Bible Text: Matthew 18:19-20 | Speaker: Dr. Harold J. Sala | Series: Guidelines For Living | Again, truly I tell you that if two of you on earth agree about anything you ask for, it will be done for you by my Father in heaven.  For where two or three gather in my name, there am I with them.  Matthew 18:19-20

When the disciples came to Jesus with the request, “Lord, teach us to pray,” they uttered one of the deepest and most significant cries which come from the human heart.  Nothing is more fundamental than to communicate with Him who breathed into your nostrils the breath of life, making you a living person, created in His image.

But, for most of us who consider ourselves to be God’s children, prayer is little more than token recognition of God, a kind of sending SOS signals when we are in trouble, or a passing whim whereby we let God know that we would appreciate His bailing us out of a problem, or giving us what we think we deserve.

“If I had one gift, and only one gift, to make to the Christian Church,” wrote E. Stanley Jones in 1943, “I would offer the gift of prayer.  For everything follows from prayer.”

This month Guidelines celebrates its 53rd year of ministry.  What is our Guidelines’ Legacy, we ask ourselves?  Guidelines is a ministry that has been built on two pillars:  the Word and prayer.  From the very beginning of our ministry, we’ve gathered each morning to pray together.

The late C. Peter Wagner said, “One hundred percent of the pastors I know preach on prayer and back prayer; and for 99 percent of them it’s pure rhetoric.”  Wagner not only believed in prayer, he prayed and he led other pastors in prayer.  Why not have a time when members of a church body come together and pray?  “It just doesn’t work,” they say, adding, “People are too busy, too diversified.”  I’m not convinced.

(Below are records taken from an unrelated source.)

A fitted model's guesses (not simulated directly)

Mo(110) on wurtzite-type GaN(11−20) by ML-r2SCAN+rVV10 (remark: this method failed a lab check) -> work of separation 2.9 J/m2
(0001) Pt<sub>2</sub>CuSb surface [P-6m2] by an ML model of the study of adsorption in HSE06+D4 (starting from r2SCAN's structures) -> adsorption energy ΔE_H calculated with HSE06+D4 -0.5 eV
(021) In<sub>3</sub>TeCl<sub>7</sub> surface [Cm] by ML-RPBE -> adsorption energy of atomic hydrogen at the GGA-RPBE level 0.7 eV
YIr<sub>2</sub>/GaN(000-1) by ML-r2SCAN with HSE06 band edges (remark: this method failed a lab check) -> n-type Schottky barrier 0.3 eV
Cs<sub>2</sub>NaVO<sub>4</sub> [Cmc2<sub>1</sub>] by ML-r2SCAN -> high-frequency relative permittivity 2.9
Sr<sub>15</sub>Ni<sub>8</sub>CdSn<sub>8</sub>O<sub>48</sub> [P1] by ML-r2SCAN -> shear modulus 73 GPa
monoclinic manganese thiogallate by ML-r2SCAN -> hole effective mass m<sub>p</sub>* 2.3 mₑ
Sc<sub>2</sub>SiO<sub>4</sub>(ZrO<sub>3</sub>) [P-1] by ML-r2SCAN (remark: without LO-TO splitting) -> highest-frequency Γ mode without LO–TO splitting 968 cm^-1
Rb<sub>2</sub>KHTe [P4/mmm] by ML-r2SCAN+rVV10 -> formation energy -0.8 eV atom⁻¹
Hg<sub>0.3125</sub>Zn<sub>0.6875</sub>Se–GaAs<sub>0.0625</sub>P<sub>0.3125</sub>Sb<sub>0.625</sub> heterointerface, (001) orientation, at the in-plane lattice constant of InP by ML-HSE06 + SOC (remark: this method failed a lab check) -> conduction band lineup (GaAs<sub>0.0625</sub>P<sub>0.3125</sub>Sb<sub>0.625</sub> measured from Hg<sub>0.3125</sub>Zn<sub>0.6875</sub>Se) 0.6 eV
(110) Ga<sub>2</sub>Ti<sub>2</sub>O<sub>7</sub> surface [Cmc2<sub>1</sub>], from the bulk band edges by ML-r2SCAN -> ionization energy 7.3 eV
Ca<sub>2</sub>Al<sub>2</sub>GeO<sub>7</sub> [P-42<sub>1</sub>m] by ML-r2SCAN -> average electron effective mass 0.5 mₑ
hexagonal Zr<sub>5</sub>Al<sub>3</sub>C(10-11) deposited on monoclinic ZnSiO<sub>3</sub>(100) by ML-r2SCAN+rVV10 with HSE06 band edges (remark: this method failed a lab check) -> n-type Schottky barrier 0.8 eV
amorphous Co<sub>0.8</sub>B<sub>0.09</sub>W<sub>0.06</sub>Hf<sub>0.05</sub> by ML-r2SCAN (remark: a learned potential made the glass; the modulus is about 15% above a fully relaxed glass's) -> Young's modulus 166 GPa
ScNbCo<sub>4</sub> [P2<sub>1</sub>/m] by ML-r2SCAN, quasi-harmonic to first order -> r²SCAN orientation-averaged coefficient of linear thermal expansion at room temperature 9 10⁻⁶/K
orthorhombic Fe<sub>3</sub>Al<sub>2</sub>Si<sub>4</sub>(001) deposited on rhombohedral Bi<sub>2</sub>Te<sub>2</sub>Se(0001) by ML-r2SCAN+rVV10 with HSE06 band edges (remark: this method failed a lab check) -> n-type Schottky barrier -0.8 eV
amorphous Y<sub>0.74</sub>Ca<sub>0.26</sub>O<sub>1.37</sub> by ML-r2SCAN (remark: a learned potential made the glass) -> static k value 17
Cs<sub>6</sub>RbZnAs<sub>7</sub>S<sub>15</sub> [P1] by an ML model of an optimally tuned hybrid with spin-orbit coupling -> predicted band gap 3.5 eV
Y<sub>7</sub>Au<sub>2</sub>S<sub>2</sub> [Imm2] by ML-r2SCAN -> ρ(300 K) 119 μΩ cm
face-centered tetragonal indium, isolated La solute atom by ML-r2SCAN -> solution enthalpy referenced to the pure solute element -1.9 eV
amorphous Si<sub>0.38</sub>Sr<sub>0.36</sub>Al<sub>0.2</sub>Y<sub>0.06</sub>O<sub>1.51</sub> by ML-r2SCAN (remark: a learned potential made the glass) -> formation energy -3.2 eV atom⁻¹
monoclinic IrAgRbF₆ [C2] by ML-r2SCAN -> hole effective mass m<sub>p</sub>* 16 mₑ
As<sub>2</sub>Te<sub>2</sub>S [R-3m] by ML-r2SCAN and r2SCAN+rVV10 -> high-frequency relative permittivity 29
Ni host with Ti solute at T = 650 K by ML-r2SCAN -> GB segregation free energy -0.4 eV
AgSb<sub>3</sub>N<sub>4</sub>H<sub>2</sub> [Pna2<sub>1</sub>] by ML-r2SCAN (remark: without LO-TO splitting) -> highest-frequency Γ mode without LO–TO splitting 3550 cm^-1
ZnSnN<sub>2</sub> (zinc tin nitride) [R-3m] by ML-HSE06 -> predicted band gap 1.6 eV
Ge/Si0.3125Ge0.6875 on GaAs(110) by ML-HSE06 + SOC (remark: this method failed a lab check) -> conduction band lineup (Si<sub>0.3125</sub>Ge<sub>0.6875</sub> measured from Ge) 0.0 eV
Zn3In2S6 [C2], (13-1) surface by ML-r2SCAN+rVV10 -> ionization energy 6.3 eV
Zr<sub>17</sub>TaTi<sub>3</sub>N<sub>9</sub> [R3] by ML-r2SCAN -> bulk modulus B 167 GPa
Sm<sub>0.6</sub>Ge<sub>0.4</sub>O<sub>1.7</sub> gate dielectric on InAs by ML-r2SCAN with hybrid band edges (remark: a learned potential made the glass; this method failed a lab check; 4f levels left out) -> conduction band offset (barrier for electrons) 2.9 eV
CuRhO<sub>2</sub> [R-3m], nitrogen-on-oxygen substitution (N<sub>O</sub>), under the most favorable growth conditions for the defect by ML-r2SCAN with HSE06 band edges (remark: further charges may be stable) -> formation energy with the Fermi level at midgap 2.0 eV
(111) LiAlSeS surface [Pmm2] by ML-r2SCAN+rVV10 -> ionization energy 6.0 eV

One fundamental failure is that when people are supposed to come together for prayer, they talk, and talk some more, and talk about what they need to pray about; but watch the hour pass by quickly and notice that prayer is usually a postscript to the meeting!

Yes, you can pray alone, and there are some things which need to be settled just one on one, between you and God.  Jesus had times of solitude for personal prayer.  Yet there is something powerful, something energizing, something homogenizing about prayer together with others.

Jesus recognized this.  He said, “Again, truly I tell you that if two of you on earth agree about anything you ask for, it will be done for you by my Father in heaven.  For where two or three come together in my name, there am I with them” (Matthew 18:19-20).  He also followed that example.  “After six days,” says Matthew, “Jesus took with him Peter, James and John the brother of James, and led them up a high mountain by themselves.”  Again, Jesus went with His disciples to a place called Gethsemane, and He said to them, “‘Sit here while I go over there and pray.'”  He took Peter and the two sons of Zebedee along with him…  Going a little farther, he fell with his face to the ground and prayed…” (Matthew 26:36-39).

Nothing builds close relationships like praying together, helping us lose sight of our own personal agendas and forgetting petty differences. Realize where there are two or three, the very presence of Jesus Christ Himself is in your midst.